Sorry for the long winded response but it may come in handy.
Good luck,
OK, I'll look into those things. If it's not the wiring to one of those, however, how can I check for intermittent operation (or, rather, failure)? Also, I'm pretty sure that heat is not a factor since I have driven this thing in the mid 90's several times with a/c on for trips of 60 miles in stop and go traffic. That, plus one of the incidents occurred during extremely mild weather of low 70's with no a/c in smoothly flowing suburban traffic. Thanks for the tips.
The PS fluid will squirt out the vent hole in the pump if you are maneuvering without the pump running. Its back pressure created by the movement of the gearing. It definitely sounds like your dying problem is most likely electrical in nature. The onboard computer should not shut it down but rather trigger an error or problem code that will turn the "check engine" light on. If not, then the problem is not centered around one of the PCM monitored sensors. However, pulling the codes might shed some light on what part of the electrical system is causing the problem.

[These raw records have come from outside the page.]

Q: What does GFN1-xTB (tight binding) give for titanium monoselenide (TiSe) in P-6m2, #187?
A: The V/N is 18.3 Å^3/atom.
When TiSe (P63/mmc) is measured, the volume is 17.06 Å³/atom (diffraction).

Task: estimate the PBEsol result for Cu₄SnGeS₆ in P1, #1 (superlattice, 1/1 stacking).
Answer: V/N 18.7 Å^3/atom

Task: estimate the MS-B86bl result for Nb₃Sb in Pm-3n, #223.
Answer: V/N 18.2 Å^3/atom
In experiments on it, the volume is 18.19 Å³/atom (diffraction).

Q: What does PBEsol give for TiNbCo₄ in F-43m, #216 (superlattice, 1/1 stacking)?
A: The V/N is 12.0 Å^3/atom.

Task: estimate the PBEsol result for FeCoPt₆ in Fm-3m, #225 (superlattice, 1/1 stacking).
Answer: V/N 14.2 Å^3/atom

Q: What does r2SCAN give for SrCaNi₂Sn₂Ge₄ in Amm2, #38 (superlattice, 1/1 stacking)?
A: The V/N is 20.5 Å^3/atom.

Q: What does r2SCAN give for CrFeCoRu in I-4m2, #119 (superlattice, 3/3 stacking) (remark: doubtful)?
A: The V/N is 12.6 Å^3/atom.

Task: estimate the rigid-ion Morse (force field) result for post-perovskite calcium stannate.
Answer: V/N 12.2 Å^3/atom
When CaSnO3 (Pm-3m) is measured, the volume is 10.97 Å³/atom (diffraction).

Q: What does PBEsol give for Zr₃Pt₂Ni in P2₁/m, #11?
A: The V/N is 17.9 Å^3/atom.

Task: estimate the PBEsol result for C49 zirconium disilicide.
Answer: V/N 16.3 Å^3/atom
As measured, it has a volume of 16.71 Å³/atom (diffraction).

Task: estimate the BEEF-vdW result for Ta₃Au in P4/mmm, #123.
Answer: V/N 18.2 Å^3/atom
In experiments on Ta3Au (Pm-3n), the volume is 17.78 Å³/atom (diffraction).

Q: What does SevenNet-0 (machine-learned potential) give for Cd2TeSSe4 in C2/m (2 + 2 superlattice)?
A: The V/N is 26.0 Å^3/atom.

Q: What does DFT-r2SCAN give for Hf2ZrTaN (P4/mmm)?
A: The nearest-neighbour bond length d(Hf–N) is 2.21 Å, the nearest-neighbour bond length d(Zr–N) is 2.27 Å and the nearest-neighbour bond length d(Zr–Ta) is 3.13 Å.

Task: estimate the r²SCAN+rVV10 result for La5YP6 (C2/m).
Answer: volume per atom 26.9 Å3/atom

Task: estimate the r²SCAN+rVV10 result for Cd(CH4N2S)2(SCN)2 (bis(thiourea) cadmium thiocyanate) (P-1).
Answer: E_form -0.18 eV per atom

Task: estimate the DFT-r2SCAN result for Mg4Cu2Ga3 (C2/m).
Answer: Cu 3d orbital occupancy per atom 9.7, barycentre of the filled part of the Cu 3d band referenced to the Fermi energy -3.84 eV, Ga 4s orbital occupancy per atom 1.5, barycentre of the filled part of the Ga 4s band referenced to the Fermi energy -6.59 eV, Ga 4p orbital occupancy per atom 3.1 and barycentre of the filled part of the Ga 4p band referenced to the Fermi energy -3.07 eV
Crystal  Symmetry  Functional  Result  lab value
YNi3Sn2  P-62m  r²SCAN  energy above competing phases 6 meV/atom  -
Bi2O3  No. 11  r²SCAN+rVV10  net magnetic moment 0.0 μB per atom  -
Zr4Ru  No. 87  r²SCAN  net magnetic moment 0.0 μB per atom  -
Ru3Sn2S2  R-3m  the learned potential PET-MAD, at its own relaxed structure and not DFT's  volume, as a learned potential alone relaxes it 17.78 Å³ per atom; formation energy, as a learned potential alone relaxes it -0.346 eV per atom; energy above rivals, as a learned potential alone relaxes it 21 meV per atom  -
HfOSe  No. 129  r²SCAN  formation energy -2.6 eV per atom  -
Fe2Ga3S7  No. 1  HSE06  computed least direct gap 2.09 eV  -
TiMn2Fe4Al4Si2  Immm  r²SCAN  largest atomic moment 2.64 μB; magnetisation 0.81 T; size of the spin polarisation at Fermi level 42 %; lead of parallel spins over the best other order 32.1 meV per magnetic atom  -
NaSbS2  Pna21  HSE06+D3  volume 23 Å³ per atom  NaSbS2 (P-1): volume 23.95 Å³/atom (diffraction)
CsHgCl3  No. 140  HSE06  computed least direct gap 1.49 eV  -
Cs2MnBr4  No. 62  r²SCAN+U+rVV10  net magnetic moment 0.0 μB per atom  -
Mn2O3  No. 43  r²SCAN+U  computed least direct gap 1.31 eV  Mn2O3 (ζ, perovskite, P-1): band gap 0.45 eV (direct)
CsK2Sb  Fm-3m  diffusion Monte Carlo on cohesion (with LDA's fixed nodes, against r²SCAN+rVV10)  correction by diffusion Monte Carlo to the cohesive energy -0.11 eV per atom  -
GdBeB  No. 187  r²SCAN  volume 15 Å³ per atom  -
Ti3Sb  No. 194  PBE  formation energy -0.3 eV per atom  -
K7Ni3O6  No. 123  r²SCAN  formation energy -1.2 eV per atom  -
GdRhPb2  Cmcm  r²SCAN  net magnetic moment 0.0 μB per atom  -
chalcopyrite BeGeN2  -  DD-r²SCANH with spin-orbit coupling  excess of the least direct gap over the band gap by DD-r2SCANH 0.06 eV  -
ZrSiTe  No. 129  r²SCAN+rVV10  density 6.12 g/cm³; cohesive energy 5.35 eV/atom; states at Fermi level 0.208 per eV per atom  density 6.309 g/cm³ (tetragonal, X-ray density from lattice parameters)
Cs2ZnF4  No. 63  r²SCAN  net magnetic moment 0.0 μB per atom  -
Ba6FeO7  Immm  r²SCAN+U  largest atomic moment 3.39 μB; magnetisation 0.00 T; lead of parallel spins over the best other order -75 meV per magnetic atom  -
MnIrP  P4/nmm  r²SCAN  largest atomic moment 3.60 μB; magnetisation 0.00 T; size of the spin polarisation at Fermi level 0.0 %; lead of parallel spins over the best other order -12 meV per magnetic atom  -
Cs5Cd2Tl10  Amm2  r²SCAN+rVV10  density 7.47 g/cm³; energy above competing phases 12 meV/atom; cohesive energy 1.94 eV/atom; states at Fermi level 0.20 per eV per atom  -
BaCu2SiP3  Ama2  r²SCAN  density 4.70 g/cm³; cohesive energy 4.08 eV/atom; states at Fermi level 0.25 per eV per atom  -
BiSI  Pnma  r²SCAN  volume 36 Å³ per atom  -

Thanks for explaining the ps problem. I didn't realize that would happen.
I am of the opinion that it is either electrical malfunction or fuel starvation. I _do_ see the check engine light when this happens. However, this is when the engine has died and not before. I'll see what codes are stored.
Ignition Control Module. It's located on the distributor and is a rather cheap part. I started to give up after awhile until I just happened to ask the right auto clerk. Him and his buddies actually kept extras. Worked like a charm. Try it first. But I'm telling, same EXACT thing. One time I actually had it towed 46 miles.
Ignition Control Module. It's located on the distributor and is a rather cheap part. I started to give up after awhile until I just happened to ask the right auto clerk. Him and his buddies actually kept extras. Worked like a charm. Try it first. But I'm telling, same EXACT thing. One time I actually had it towed 46 miles.
OK, I'll check that out. If it's relatively inexpensive, I'll just toss the current one in the trash and replace it.
my roomate's ranger just did this same thing tonite same symptons; I had to tow him home. His dad is a mechanic and we are in the process of changing his ignition module. We will hopefully have it changed by tomorrow. We will let you all know if this solves the problem.
well, this kind solved the problem. now there might be a thing wrong with the ignition switch now, porbably due to the added strain from trying to crank it so many times.
I haven't had any free time to check it out yet. I _might_ be able to look into it this weekend or next, but the schedule is pretty tight at home and work right now.